If company tax cuts become law, and then Labor undoes the law, will it have exposed investors to sovereign risk?
Arguably. But no more so than the Coalition exposed investors to sovereign risk when it undid Labor’s carbon price in 2014.
Sovereign risk is an overused term for the risk that a sovereign (a government) will change the rules of a game after it has started.
It has traditionally been used to describe the risk that a less developed country will default on its borrowings. The risk that Australia will default is low, which is why it has the highest possible credit rating.
Over time the term has been extended to refer to other risks. The risk that one government will approve the Adani coal mine in Queensland, and then another will revoke the approval has come to be seen as a sovereign risk, as has the risk that Australia will entice countries to come here with one tax rate and then change it. And it’s here that the idea gets troublesome.
If new governments couldn’t undo what old governments had done, there would be little point in elections. Which is why it has been held that they can. The centuries old doctrine of parliamentary sovereignty was summed this way by the British constitutional lawyer AV Dicey in the late 19th century: “Parliament has the right to make or unmake any law whatever”.
And if Labor announced ahead of time that it was going to block company tax cuts not due to come in until 2019 there wouldn’t even be the possibility of sovereign risk. No-one would have invested in anything on the basis of conditions that was introduced and then taken away.

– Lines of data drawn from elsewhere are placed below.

At the ML-r2SCAN+rVV10 level, Ag<sub>2</sub>AlNbTe<sub>6</sub>Y (P2) shows a plasma frequency of 1.10 eV.
At the ML-HSE level, an O-site vacancy in O<sub>3</sub>SnZn (R-3) (remark: further charges may be stable) shows a transition level ε(0/−1) measured from the VBM of 3.72 eV.
According to ML-r²SCAN, C<sub>36</sub>CrSi<sub>35</sub> (P3m1) has a K<sub>0</sub> of 227 GPa.
At the ML-r²SCAN level, Fe6BAs2 (P-62m) shows a plasma frequency of 2.76 eV.
At the ML model of the study of adsorption in HSE06+D4 (starting from r2SCAN's structures) level, the Fe<sub>3</sub>Ge<sub>4</sub>Mn(10-17) surface (R3) shows a CH<sub>3</sub> adsorption energy (HSE06+D4) of 0.49 eV.
At the ML-r2SCAN with HSE06 band edges level, an In-on-Rh antisite in ordered SrIn<sub>2.5</sub>Ga<sub>1.5</sub>Rh<sub>5</sub>O<sub>10</sub> (P1) (remark: further charges may be stable) shows a transition level ε(+1/0) measured from the VBM of 0.66 eV.
At the ML-r2SCAN with HSE06 band edges level, Te on Sb's site in Li3SbO4 (P2/c) (remark: further charges may be stable) shows a transition level ε(+1/0) measured from the VBM of 3.89 eV.
At the ML-r2SCAN+rVV10 level, amorphous Sn72Ga12Zn10In6 oxide (remark: a learned potential made the glass) shows a gravimetric density of 6.43 g/cm³.
According to ML-r²SCAN, Ir<sub>58</sub>Co<sub>7</sub>B<sub>35</sub> glass (at.%) (remark: a learned potential made the glass; the modulus is about 15% above a fully relaxed glass's) has an elastic modulus of 180 GPa.
At the ML-HSE06 with spin–orbit coupling level, In0.8125Al0.1875P/Ge on ZnTe(001) (remark: this method failed a lab check) shows a valence-band edge of the first layer above that of the second layer of -1.02 eV.
According to ML-r²SCAN, tungsten in aluminum at 750 K has a Gibbs free energy of grain boundary segregation of -0.35 eV.
At the ML-r2SCAN with HSE06 band edges level, the PdIn/O-terminated diamond(110) interface (remark: this method failed a lab check) shows a Schottky barrier Φ<sub>n</sub> of 3.70 eV.
At the ML-r2SCANh level, Rb6La2Ti7O20 (P-3) shows an ion-clamped dielectric constant of 3.63.
At the ML-r²SCAN level, Bi2GeO5 (P-1) shows an elastic shear modulus of 33.3 GPa.
According to ML-r²SCAN, Ba3In18Bi2Au (Pmm2) has a plasma frequency of 3.65 eV.
At the ML-r²SCAN level, Co<sub>2</sub>Ir<sub>3</sub>Pd<sub>3</sub>Pt<sub>2</sub> (P3m1) shows an E<sub>form</sub> of 0.02 eV atom⁻¹.
According to ML-r²SCAN, SnO<sub>2</sub>–Ga<sub>2</sub>O<sub>3</sub>–In<sub>2</sub>O<sub>3</sub> glass (75 mol% SnO<sub>2</sub>, 17.5 mol% Ga<sub>2</sub>O<sub>3</sub>, 7.5 mol% In<sub>2</sub>O<sub>3</sub>) (remark: a learned potential made the glass) has an ε<sub>s</sub> of 14.1.
At the ML-r²SCAN level, a neutral Mn vacancy in LaMn12C6 (R-3m) (Mn-rich) shows a formation enthalpy of 1.42 eV.
According to ML-r2SCAN+rVV10, the interface between Be(0001) and trigonal boria-structured B<sub>2</sub>O<sub>3</sub>(01−11) (remark: this method failed a lab check) has a work of separation W<sub>sep</sub> of 0.19 J/m².
According to ML-r²SCAN, the Cr–Pt exchange defect in CrOPt<sub>3</sub> (P6<sub>3</sub>/mmc) (charge: 0) has an E<sub>f</sub> (close antisite pair) of 1.64 eV.
According to ML-r2SCAN, from the Fermi surface, AsCoMnRuSr<sub>4</sub> (P1) has an average plasma frequency ω<sub>p</sub> of 1.37 eV.
At the ML-r²SCAN level, Sc and Y on each other's sites in Y4Sc2O9 (P21/c) (charge: 0) shows an E<sub>f</sub> (close antisite pair) of 0.21 eV.
According to ML-r2SCAN, quasi-harmonic to first order, Ba<sub>2</sub>Ca<sub>7</sub>O<sub>11</sub>Te (P-62c) has a mean linear thermal expansion coefficient at room temperature from r2SCAN of 13.4 ppm/K.
At the ML-r2SCAN+rVV10 level, Sb<sub>5</sub>Sc<sub>4</sub>Y (P-3) shows an elastic shear modulus of 40.6 GPa.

If the scheduled company tax cut for companies with turnovers of more than $50 million passes the Senate one day this week and the next day Labor promises to revoke it, companies won’t have even had time to plan on the basis that it will be delivered.
It’s different for the cut for businesses with turnovers of up to $50 million which was legislated in 2017 and will come into force in July this year. A commitment by Labor to revoke any or part of that tax cut after the next election, after it has been delivered, would constitute a sort of sovereign risk, but no more so than other unexpected changes following elections. The reversal of the carbon price was one. Businesses had planned on the basis that the carbon price was there. Then it wasn’t. They got on with their lives. Our AAA rating remained intact.